The Labour Court was created by Norway’s first Act relating to Labour Disputes of 6 August 1915. The court took up its duties with effect from 1 January 1916, the date when the new Act entered into force. The Labour Court has territorial jurisdiction over all of Norway and is the highest court in its field.
Before the Labour Disputes Act of 1915
Before the Labour Disputes Act of 1915, the ordinary courts had jurisdiction in all legal disputes concerning collective agreements. However, such disputes were rarely brought before the courts. The parties to the collective agreement chose to either let the threat of industrial action hang over the party in breach of the agreement, or the dispute was brought before an arbitration tribunal.
It was the trade unions that first raised the question of mediation and arbitration in labour disputes in the 1880s. In 1912, the Government considered mediation and arbitration for the first time. This marked the beginning of a lengthy legislative process that finally resulted in the Labour Disputes Act of 1915.
The Labour Disputes Act of 1915
The Act entered into force on 1 January 1916, and the Labour Court came into being from the same date. The Labour Disputes Act provided for a specialist court to consider labour disputes, i.e. disputes concerning the existence, interpretation and validity of collective agreements. The reason why a specialist court was established to deal with such disputes was, firstly, the need to settle them rapidly, and, secondly, that the disputes should be considered by a court that was familiar with this area of society.

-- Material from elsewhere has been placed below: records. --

Hf -3.505 3.651 -0.106
Hf -7.464 3.963 -0.059
Hf -3.991 -3.772 -0.023

B in place of one O atom (BHf28O63Si4, charge -1), loosely relaxed in r2SCAN:
96
Lattice="-6.8453 7.3323 0.0054 -0.9916 -0.922 -10.0242 -7.7716 -7.3639 0.0145" pbc="T T T"
O -8.835 -6.099 -9.222
O -6.782 -4.185 -9.225
O -12.094 -2.319 -9.168
O -2.928 -0.598 -9.222
O -6.266 3.042 -9.167
O -4.997 -1.941 -9.089
O -10.22 -0.604 -9.126
O -8.347 1.297 -9.088
O -4.914 0.789 -8.807
O -10.213 3.02 -8.804
O -8.831 -2.728 -8.726
O -8.289 4.671 -8.723
O -10.856 -4.512 -8.605
O -14.294 -0.874 -8.51
O -7.188 -0.807 -8.318
O -11.95 1.368 -8.226
Hf -7.07 -6.197 -7.981
Hf -3.352 -2.361 -7.883
Hf -6.676 -2.707 -7.753
Hf -2.831 0.995 -7.77
Hf -6.702 1.173 -7.816
Hf -6.237 4.621 -7.755
Hf -10.59 -2.422 -7.706
Hf -10.089 1.141 -7.684
O -7.384 -4.463 -6.82
O -8.947 -6.57 -6.695
O -3.419 -0.703 -6.687
O -6.85 2.896 -6.739
O -5.022 -3.054 -6.633
O -12.322 -3.037 -6.59
O -10.611 -0.694 -6.642
O -8.457 0.948 -6.478
O -13.34 0.187 -6.157
O -7.703 -2.061 -6.072
O -6.051 0.211 -6.104
O -9.624 3.913 -6.121
O -7.249 5.263 -6.101
O -10.076 -3.48 -6.049
O -3.792 1.824 -5.93
O -11.021 1.819 -5.819
Hf -8.27 -7.682 -5.165
Si -11.636 -3.945 -5.202
Hf -8.326 -3.878 -5.174
Si -4.299 -3.906 -5.238
Hf -7.819 -0.331 -5.07
Hf -7.936 3.447 -5.137
Hf -11.706 -0.058 -5.023
Hf -4.417 -0.086 -5.014
O -5.857 -4.015 -4.298
O -5.36 3.364 -4.268
O -8.246 -5.648 -4.159
O -11.6 -1.984 -4.211
O -4.316 -2.003 -4.196
O -2.277 -0.305 -4.071
O -9.555 -0.255 -3.979
O -7.714 1.753 -3.974
O -9.966 3.176 -3.86
O -10.454 -4.184 -3.809
O -13.64 -0.487 -3.708
O -6.333 -0.474 -3.651
O -8.2 -2.51 -3.637
O -7.735 4.796 -3.619
O -4.318 1.065 -3.368
O -11.579 1.043 -3.33
Hf -6.121 -2.41 -2.892
Hf -5.67 4.945 -2.908
Hf -6.632 -5.769 -2.797
Hf -10.068 -2.107 -2.807
Hf -2.321 1.353 -2.825
Hf -2.787 -2.117 -2.726
Hf -9.62 1.439 -2.712
Hf -6.123 1.522 -2.608
O -6.862 -4.052 -1.817
O -8.431 -6.326 -1.743
O -4.526 -2.689 -1.719
O -11.823 -2.559 -1.698
O -6.217 3.263 -1.683
O -7.9 1.074 -1.574
O -9.995 -0.531 -1.484
O -2.964 -0.484 -1.482
O -9.026 3.78 -1.338
O -9.48 -3.245 -1.178
O -7.089 -1.627 -1.168
O -6.764 5.696 -1.204
O -12.924 0.668 -1.079
O -3.225 1.89 -1.038
O -5.37 0.557 -0.795
B -11.822 1.396 -0.474
Hf -7.815 -7.316 -0.06
Hf -7.767 -3.344 -0.135
Si -3.716 0.395 -0.141
Hf -10.898 3.448 -0.109
Hf -3.479 3.66 -0.114
Hf -7.399 4.021 -0.113
Si -10.608 -0.017 -0.038
Hf -7.261 -0.012 0.003

B in place of one O atom (BHf28O63Si4, charge +1), loosely relaxed in r2SCAN:
96
Lattice="-6.8453 7.3323 0.0054 -0.9916 -0.922 -10.0242 -7.7716 -7.3639 0.0145" pbc="T T T"
Hf -8.282 -0.922 -9.967
B -11.421 0.356 -9.721
O -12.274 -2.395 -9.342
O -8.818 -6.098 -9.164
O -6.754 -4.29 -9.178
O -2.946 -0.602 -9.213
O -6.28 2.994 -9.164
O -4.966 -2.036 -9.136
O -10.202 -0.425 -9.102
O -8.327 1.31 -9.052
O -4.893 0.777 -8.789
O -10.827 -4.475 -8.663
O -8.869 -2.674 -8.731
O -10.255 3.008 -8.66
O -8.301 4.673 -8.719
O -12.044 1.121 -8.599
O -14.261 -0.843 -8.515
O -7.138 -0.824 -8.309
Hf -7.19 -6.162 -7.843
Hf -10.699 -2.327 -7.834
Hf -3.348 -2.324 -7.824
Hf -2.861 1.032 -7.766
Hf -6.681 1.159 -7.804
Hf -6.291 4.603 -7.764
Hf -6.691 -2.715 -7.727
Hf -10.055 1.149 -7.597
O -7.396 -4.456 -6.765
O -8.964 -6.548 -6.65
O -12.356 -3.013 -6.68
O -10.733 -0.652 -6.677
O -3.401 -0.673 -6.667
O -6.902 2.887 -6.742
O -5.026 -3.016 -6.621
O -8.458 0.873 -6.48
O -10.115 -3.39 -6.14
O -7.703 -2.08 -6.057
O -13.367 0.234 -6.126
O -6.038 0.213 -6.074
O -9.618 3.921 -6.087
O -7.267 5.279 -6.109
O -3.81 1.859 -5.991
O -11.085 1.864 -5.882
Si -11.649 -3.901 -5.288
Hf -8.421 -3.859 -5.155
Si -4.298 -3.853 -5.198
Hf -8.28 -7.699 -5.123
Hf -7.922 3.448 -5.101
Hf -7.763 -0.372 -5.043
Hf -4.399 -0.068 -4.991
Hf -11.726 -0.033 -4.99
O -5.372 3.413 -4.353
O -5.828 -4 -4.267
O -11.606 -1.974 -4.25
O -4.277 -2.024 -4.222
O -8.206 -5.622 -4.091
O -9.562 -0.251 -4.045
O -2.272 -0.264 -4.046
O -7.704 1.712 -3.964
O -10.411 -4.179 -3.904
O -9.909 3.145 -3.836
O -13.614 -0.483 -3.71
O -8.175 -2.508 -3.622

The Labour Disputes Acts of 1927 and 2012
The Act of 1915 was replaced by Act No 1 of 5 May 1927 relating to Labour Disputes, which in turn was replaced by the Labour Disputes Act currently in force, Act No 2 of 27 January 2012 relating to Labour Disputes. The substantive rules of the 1915 Act were largely retained in the subsequent acts. The Act of 2012 was structured differently and its language was modernised, and it allows for electronic communication.

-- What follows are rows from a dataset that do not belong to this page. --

Na 1.217 -9.575 12.11
C -1.511 -8.966 12.148
C -1.417 -10.221 12.204
K 0.082 -12.621 13.622
K 0.126 -17.653 13.844

K in place of one C atom (C31K17Na16, charge +2, atomic moments summing to 0.5 μB), relaxed in r2SCAN:
64
Lattice="0 -10.9444 0 7.3563 -5.4722 7.5971 -7.3563 -5.4722 7.5971" pbc="T T T"
K 0.042 -4.018 1.455
K 0.516 -8.809 2.192
Na -1 -12.181 2.99
C 1.592 -11.503 3.121
Na -1.42 -6.636 3.103
C 1.57 -6.251 3.133
C 1.617 -12.762 3.166
C -1.417 -8.834 4.425
C -1.544 -3.357 4.415
C -1.611 -4.612 4.478
C -1.528 -10.082 4.554
Na 0.969 -3.918 4.594
Na 0.96 -9.898 4.964
K -3.631 -12.295 5.227
K 3.717 -12.248 5.277
K 3.738 -6.887 5.343
K -3.667 -6.82 5.371
K -0.048 -6.775 6.179
K -0.087 -12.365 6.267
Na 4.3 -15.006 6.784
C -5.099 -15.57 6.922
C 1.904 -15.622 6.898
Na -2.544 -15.012 6.872
C 1.963 -14.366 6.935
C -5.199 -10.162 6.891
Na 4.782 -9.633 6.859
Na -2.588 -9.542 6.903
C -5.166 -8.911 7.023
C 2.149 -8.924 6.959
C 2.209 -10.178 7.052
C -5.179 -14.341 7.188
K 6.881 -15.46 7.318
C 5.372 -13.045 8.238
Na -4.547 -12.143 8.249
C 5.369 -7.483 8.184
C 4.985 -6.285 8.233
C -2.066 -12.895 8.35
C 5.337 -11.786 8.278
C -2.042 -7.453 8.324
C -2.064 -6.195 8.295
Na 2.666 -12.308 8.406
C -2.074 -11.636 8.374
Na -4.667 -6.772 8.386
Na 2.51 -6.777 8.356
K 0.064 -9.578 9.097
K 0.029 -15.04 9.159
K -3.468 -15.106 9.904
K 3.705 -9.468 9.867
K 3.741 -15.06 9.998
K -3.564 -9.451 9.993
Na -0.974 -17.825 10.672
C 1.628 -17.188 10.74
Na -0.97 -12.289 10.669
C 1.597 -18.445 10.774
C 1.654 -12.972 10.814
C 1.661 -11.714 10.753
C -1.562 -14.451 12.023
C -1.5 -15.705 12.104
Na 1.153 -15.137 12.114
Na 1.191 -9.616 12.101
C -1.497 -10.246 12.216
C -1.555 -8.989 12.163
K 0.094 -12.661 13.578
K 0.072 -17.711 13.686

Na in place of one C atom (C31K16Na17, charge +1, atomic moments summing to 0.9 μB), relaxed in r2SCAN:
64
Lattice="0 -10.9444 0 7.3563 -5.4722 7.5971 -7.3563 -5.4722 7.5971" pbc="T T T"
K -0.415 -9.902 0.99
K 0.033 -4.111 1.435
Na 1.555 -8.612 2.263
Na -1.095 -12.315 3.048
C 1.572 -11.248 2.964
Na -1.085 -6.781 3.009
C 1.54 -12.499 3.123
C 1.605 -6.252 3.089
C -1.636 -10.176 4.45
C -1.504 -8.926 4.379
C -1.601 -4.704 4.442
Na 1.032 -4.047 4.484
C -1.568 -3.446 4.472
Na 0.853 -9.772 4.862
K 3.598 -6.821 5.2
K -3.689 -12.31 5.253
K 3.671 -12.258 5.285
K -3.67 -6.839 5.261
K -0.015 -6.766 6.075
K -0.057 -12.391 6.196
Na 4.503 -15.058 6.75
Na -2.607 -15.029 6.831
C 2.004 -15.646 6.883
C 2.033 -14.388 6.866
C -5.191 -10.124 6.871
Na -2.592 -9.554 6.851
Na 4.706 -9.584 6.861
C 2.083 -8.948 6.91
C -5.23 -15.552 6.997
C 2.099 -10.202 7.009
C -5.216 -8.87 6.969
C -5.25 -14.322 7.268
C 5.212 -12.992 8.24
C 5.024 -6.31 8.168
C -2.011 -6.224 8.227
C -2.044 -12.929 8.34
Na -4.559 -12.057 8.309
C -2.058 -11.671 8.303
C 5.246 -11.733 8.259
C -2.056 -7.479 8.304
C 5.262 -7.539 8.283
Na -4.675 -6.77 8.327
Na 2.547 -6.838 8.326
Na 2.62 -12.325 8.373
K 0.094 -15.057 9.076
K 0.039 -9.589 9.12
K -3.234 -15.218 9.907
K 3.648 -15.057 9.931
K 3.678 -9.581 9.921
K -3.628 -9.483 9.999
Na -0.951 -17.83 10.703
C 1.605 -17.182 10.722
C 1.597 -12.953 10.734
Na -0.996 -12.306 10.685
C 1.602 -18.438 10.792
C 1.595 -11.697 10.798
C -1.494 -15.696 12.139
C -1.533 -14.438 12.122
C -1.544 -10.213 12.144
C -1.563 -8.954 12.129
Na 1.082 -15.071 12.156
Na 1.062 -9.593 12.209
K -0.017 -12.393 13.705
K 0.01 -17.772 13.791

The court and its field of law
The Labour Court’s field is defined and delimited. It covers all disputes concerning collective agreements as such. This includes disputes on the interpretation and application, validity and existence of collective agreements. It also covers disputes concerning breaches of collective agreements, including industrial action and the peace obligation, and disputes concerning liability in damages for breaches of collective agreements.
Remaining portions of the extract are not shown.